***** EXCERPTED TEXT *****

There are indices defined on all reference property names, constraints defined on the various IDs (the code generates a unique ID for each instance of a labeled node), and I've defined label and node indices according to the documentation.

I've seen references to "metrics" in the new documentation, but I don't see how to connect those metrics to what I'm seeing. So far as I know, I've not turned on any of that.

I dialed back the batch size of the above query to 500 to see if I was somehow running out of memory.

Why is the CPU utilization so low? Why do these queries sometimes take so long?

I've been chasing this since last week, and I've run out of things to look at. I invite guidance about what to instrument and how to do so.

Is there some combination of neo4j.conf that restrict CPU utilization? What could make Neo4J spend so little time doing anything when there is so much to be done?

This is a show-stopper.

*****

WHAT YOU ARE ASKED TO DO: According to the excerpted text, to what number was the batch size of the query reduced?

***** DATA BELOW *****

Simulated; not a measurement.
{"property": "how strain changes a point defect's energies", "host": "4H-SiC", "formula": "SiC", "defect": "P on a site of C paired with P on a site of Si", "symbol": "P_C–P_Si", "method": "Plane-wave PAW DFT, in a supercell of 160 sites with one k-point away from Γ, Gaussian smearing of 0.01 eV and no symmetry, at 0 K and without vibrations, dispersion or spin–orbit coupling. Each charge starts from its own lowest site, structure and spin, which a search of many sites, rebonded shapes and random moves had found in r²SCAN and HSE06, without strain and with an older build. HSE06 relaxed the atoms to 0.005 eV/Å without strain, and to 0.01 at each strain of the series. DD-r²SCAN and r²SCAN each moved the atoms again, without strain. Each method has its own lattice and elastic constants, and its cutoff's middle is 390 eV in HSE06, 450 eV in DD-r²SCAN and 450 eV in r²SCAN. DD-r²SCAN is a dielectric-dependent global hybrid on r²SCAN, whose 15.1% of exact exchange is the inverse of r²SCAN's optical permittivity. G₀W₀ gives only the slope of the host's gap, on r²SCAN's orbitals and lattice and among 6×6×2 k-points. Each relaxed cell was searched for lower electronic states. A strained one starts from the unstrained structure and magnetic order, so another form may come lower under strain. Dipoles come from the stress less the perfect supercell's, averaged over the defect's own symmetry. Charged formation energies have Kumagai and Oba's correction, with r²SCAN's static permittivity and its slope in the strain. Their dipoles take the band edge's own slope, in place of the program's estimated offset.", "known_error": "Against measurements, and as a share of their mean size, HSE06 missed the volumes of 12 dopants in Si, Ge, GaAs and diamond by 20% on average, the pressure shifts of 16 levels in Si, Ge, GaAs and InP by 19%, and the traceless dipoles of 6 defects in Si and diamond by 26%, with every clear sign right. Most of those levels' shifts are largely the band's own. No other host was checked, and so no oxide or nitride.", "definitions": "Strain and stress are positive in tension. The conventional cell's a lies along x and its b in the plane of x and y, and tensors are listed as xx, yy, zz, yz, xz and xy. The elastic dipole is minus the formation energy's slope in the strain, with the atoms' chemical potentials fixed. The relaxation volume is that energy's slope in the pressure, where 1 Å³ is 6.24 meV/GPa. It's the crystal's change of volume at a fixed number of sites. A charged defect's values depend on where its electrons go, and have the Fermi level tied to the valence band's top unless they name the conduction band. Where a strain splits either edge, dipoles and slopes take its mean, while the series takes the highest valence state and the lowest conduction one. Under biaxial strain the crystal is a film on the named plane with a free face, and under uniaxial stress a bar along the named direction with free sides, both by linear elasticity. Slopes are for the printed orientation under each equivalent plane or direction. The series takes at each sign the one that lowers the energy most, as if the defect could turn. Each charge is oriented and turned by itself, so the difference of two charges' printed slopes needn't be a level's. The values hold only for the printed form and its copies under the host's symmetry. Any form on an unlike site or along an unlike bond (basal instead of along c, or the reverse) wasn't strained, though it can lie close in energy and have slopes of the other sign.", "notes": ["At the charge +2: In the search this pair lay above its separated parts at every Fermi level, so it isn't bound, and would last only while they can't move."], "host_crystal": {"space_group": "P6_3mc", "a_b_c_Å": {"HSE06": [3.073, 3.073, 10.056], "DD-r²SCAN": [3.069, 3.069, 10.048], "r²SCAN": [3.078, 3.078, 10.077]}, "volume_per_atom_Å3": {"HSE06": 10.28, "DD-r²SCAN": 10.25, "r²SCAN": 10.33}, "bulk_modulus_GPa": {"HSE06": 233, "DD-r²SCAN": 235, "r²SCAN": 227}, "elastic_constants_in_HSE06_GPa": {"C11": 528, "C12": 115, "C13": 58, "C33": 577, "C44": 171, "C66": 207}, "band_gap_eV": {"HSE06": 3.15, "DD-r²SCAN": 3.51, "r²SCAN": 2.61}, "gap_under_pressure_meV_per_GPa": {"HSE06": 2.4, "DD-r²SCAN": 3.0, "r²SCAN": 2.2, "G₀W₀": 4.4}, "dipole_to_add_per_unit_charge_for_the_conduction_band_in_HSE06_eV": [-2.6, -2.6, 6.7, 0.0, 0.0, 0.0]}, "states": [{"charge": 2, "net_spin_μB": 0, "structure_in_HSE06": {"point_group_within_0.1_Å": "m", "in_words": "One P has 1 P at 2.09 Å and 3 Si at 2.16 to 2.17 Å, and lies on a site of C, which in the perfect crystal has 4 neighbours at a mean 1.88 Å. One P has 3 C at 1.78 to 1.79 Å and 1 P at 2.09 Å, and lies 0.22 Å from a site of Si, which in the perfect crystal has 4 neighbours at a mean 1.88 Å.", "nearest_atoms_Å": ["P 0.85 -0.49 0.35", "P -0.85 0.49 -0.35", "C 0.71 -2.14 -0.33", "C 2.21 0.46 -0.33", "C 0.71 -0.41 2.13", "Si -2.62 -0.53 0.37", "Si -0.85 2.53 0.37", "Si -0.86 0.50 -2.52"]}, "Bader_charges_and_volumes_in_HSE06": "P -1.49 e and 19.3 Å³; P +2.10 e and 7.4 Å³; the perfect host's C -2.86 e and 16.3 Å³; the perfect host's Si +2.86 e and 4.3 Å³", "elastic_dipole_eV": {"HSE06": [16.5, 16.2, 7.8, -0.2, 0.3, -0.3], "DD-r²SCAN": [16.9, 16.5, 8.0, -0.2, 0.4, -0.3], "r²SCAN": [17.0, 16.6, 8.0, -0.2, 0.3, -0.3]}, "relaxation_volume_Å3": {"HSE06": 9.3, "DD-r²SCAN": 9.4, "r²SCAN": 9.8}, "relaxation_volume_with_the_Fermi_level_at_the_conduction_band_Å3": {"HSE06": 10.0, "DD-r²SCAN": 10.4, "r²SCAN": 10.5}, "slopes_of_the_formation_energy": {"meV_per_%_of_biaxial_strain": {"(0 0 1)": {"HSE06": -311, "DD-r²SCAN": -320, "r²SCAN": -321}}, "meV_per_%_of_strain_under_uniaxial_stress": {"[1 0 0], [0 1 0]": {"HSE06": -125, "DD-r²SCAN": -130, "r²SCAN": -131}, "[1 1 0]": {"HSE06": -119, "DD-r²SCAN": -123, "r²SCAN": -124}}}}, {"charge": 0, "net_spin_μB": 0, "structure_in_HSE06": {"point_group_within_0.1_Å": "m", "in_words": "One P has 3 Si at 2.14 to 2.15 Å and 1 P at 2.41 Å, and lies 0.17 Å from a site of C, which in the perfect crystal has 4 neighbours at a mean 1.88 Å. One P has 3 C at 1.81 Å, and lies 0.70 Å from a site of Si, which in the perfect crystal has 4 neighbours at a mean 1.88 Å.", "nearest_atoms_Å": ["P 0.98 -0.57 0.40", "P -0.98 0.57 -0.40", "C 0.42 -2.04 -0.48", "C 1.99 0.65 -0.48", "C 0.42 -0.24 2.09", "Si -2.82 -0.33 0.22", "Si -1.12 2.61 0.23", "Si -1.12 0.65 -2.55"]}, "Bader_charges_and_volumes_in_HSE06": "P -1.87 e and 20.9 Å³; P +1.50 e and 8.8 Å³", "elastic_dipole_eV": {"HSE06": [18.1, 14.9, 14.5, -0.4, 0.7, -2.8], "DD-r²SCAN": [18.3, 15.2, 14.9, -0.4, 0.7, -2.7], "r²SCAN": [17.8, 14.8, 14.6, -0.3, 0.5, -2.6]}, "relaxation_volume_Å3": {"HSE06": 10.9, "DD-r²SCAN": 11.0, "r²SCAN": 11.1}, "slopes_of_the_formation_energy": {"meV_per_%_of_biaxial_strain": {"(0 0 1)": {"HSE06": -300, "DD-r²SCAN": -308, "r²SCAN": -301}}, "meV_per_%_of_strain_under_uniaxial_stress": {"[1 0 0], [0 1 0]": {"HSE06": -138, "DD-r²SCAN": -142, "r²SCAN": -138}, "[1 1 0]": {"HSE06": -80, "DD-r²SCAN": -85, "r²SCAN": -84}}}}], "levels": [{"transition": "(+2/0)", "above_the_valence_band_eV": {"HSE06": 2.46, "DD-r²SCAN": 2.61, "r²SCAN": 2.03}, "growth_of_its_distance_from_the_valence_band_meV_per_GPa": {"HSE06": 5, "DD-r²SCAN": 5, "r²SCAN": 4}, "growth_of_its_distance_from_the_conduction_band_meV_per_GPa": {"HSE06": -3, "DD-r²SCAN": -2, "r²SCAN": -2}}], "agreement_of_the_methods": "Each of the defect's volumes and slopes has 3 methods. Of the 10 that aren't close to zero, they agree on every sign, and their range is a median 4% of the largest size. They agree on the order of the charges' volumes.", "series_in_HSE06": {"hydrostatic_pressure": {"volume_change_%": [-1.5, 0.0, 1.5], "pressure_GPa": [3.6, 0.0, -3.38], "band_gap_eV": [3.154, 3.146, 3.137], "charge_+2": {"change_in_formation_energy_meV": [204, 0, -199], "the_same_at_the_conduction_band_meV": [220, 0, -217], "mean_distance_from_P_to_its_1_nearest_P_Å": [2.083, 2.092, 2.101], "mean_distance_from_P_to_its_3_nearest_C_Å": [1.779, 1.788, 1.796]}, "charge_0": {"change_in_formation_energy_meV": [239, 0, -235], "mean_distance_from_P_to_its_3_nearest_Si_Å": [2.135, 2.143, 2.151], "mean_distance_from_P_to_its_3_nearest_C_Å": [1.799, 1.808, 1.817]}, "(+2/0)_above_the_valence_band_eV": [2.48, 2.463, 2.445]}, "biaxial_strain_on_(0 0 1)": {"strain_%": [-2.0, -1.0, 0.0, 1.0, 2.0], "stress_GPa": [-13.71, -6.58, 0.0, 6.06, 11.62], "volume_change_per_unit_strain": 1.8, "band_gap_eV": [2.986, 3.073, 3.146, 3.145, 3.042], "rise_of_the_valence_top_beyond_its_mean_slope_meV": [14, 3, 0, 62, 158], "charge_+2": {"change_in_formation_energy_meV": [664, 321, 0, -182, -290], "the_same_at_the_conduction_band_meV": [344, 175, 0, -184, -497], "mean_distance_from_P_to_its_1_nearest_P_Å": [2.066, 2.079, 2.092, 2.106, 2.12], "mean_distance_from_P_to_its_3_nearest_C_Å": [1.771, 1.779, 1.788, 1.796, 1.804]}, "charge_0": {"change_in_formation_energy_meV": [583, 296, 0, -304, -614], "mean_distance_from_P_to_its_3_nearest_Si_Å": [2.128, 2.135, 2.143, 2.151, 2.159], "mean_distance_from_P_to_its_3_nearest_C_Å": [1.795, 1.801, 1.808, 1.815, 1.822]}, "(+2/0)_above_the_valence_band_eV": [2.422, 2.451, 2.463, 2.402, 2.301]}, "uniaxial_stress_along_[1 0 0]_unless_another_is_named": {"strain_%": [-1.0, 0.0, 1.0], "stress_GPa": [-5.12, 0.0, 4.87], "volume_change_per_unit_strain": 0.71, "band_gap_eV": [3.04, 3.146, 3.068], "rise_of_the_valence_top_beyond_its_mean_slope_meV": [55, 0, 50], "charge_+2": {"direction": ["[1 1 0]", null, "[1 0 0]"], "change_in_formation_energy_meV": [227, 0, -27], "the_same_at_the_conduction_band_meV": [16, 0, -183], "mean_distance_from_P_to_its_1_nearest_P_Å": [2.091, 2.092, 2.1], "mean_distance_from_P_to_its_3_nearest_C_Å": [1.782, 1.788, 1.79]}, "charge_0": {"direction": ["[1 1 0]", null, "[1 0 0]"], "change_in_formation_energy_meV": [78, 0, -140], "mean_distance_from_P_to_its_3_nearest_Si_Å": [2.139, 2.143, 2.145], "mean_distance_from_P_to_its_3_nearest_C_Å": [1.801, 1.808, 1.809]}, "(+2/0)_above_the_valence_band_eV": [2.388, 2.463, 2.407]}}, "run_times": ["HSE06 relaxation and search for lower states of the perfect supercell, in the DFT code (160 atoms): 23 s on one H100.", "HSE06 relaxation and search for lower states, in the DFT code, 2 runs (160 atoms): 20 to 22 s each on one H100.", "HSE06 relaxations and searches for lower states under strain of the perfect supercell, in the DFT code, 4 runs (160 atoms): 32 to 58 s each on one H200.", "HSE06 relaxations and searches for lower states under strain, in the DFT code, 2 runs (160 atoms): 110 to 129 s each on one H100.", "DD-r²SCAN relaxation and search for lower states of the perfect supercell, in the DFT code (160 atoms): 25 s on one H200.", "DD-r²SCAN relaxation and search for lower states, in the DFT code, 2 runs (160 atoms): 25 to 30 s each on one H100.", "r²SCAN relaxation and search for lower states of the perfect supercell, in the DFT code (160 atoms): 68 s on 8 vCPUs (AMD EPYC).", "r²SCAN relaxation and search for lower states, in the DFT code, 2 runs (160 atoms): 79 to 90 s each on 8 vCPUs (AMD EPYC)."]}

*****

OUTPUT OF THE TASK: The batch size was reduced to 500.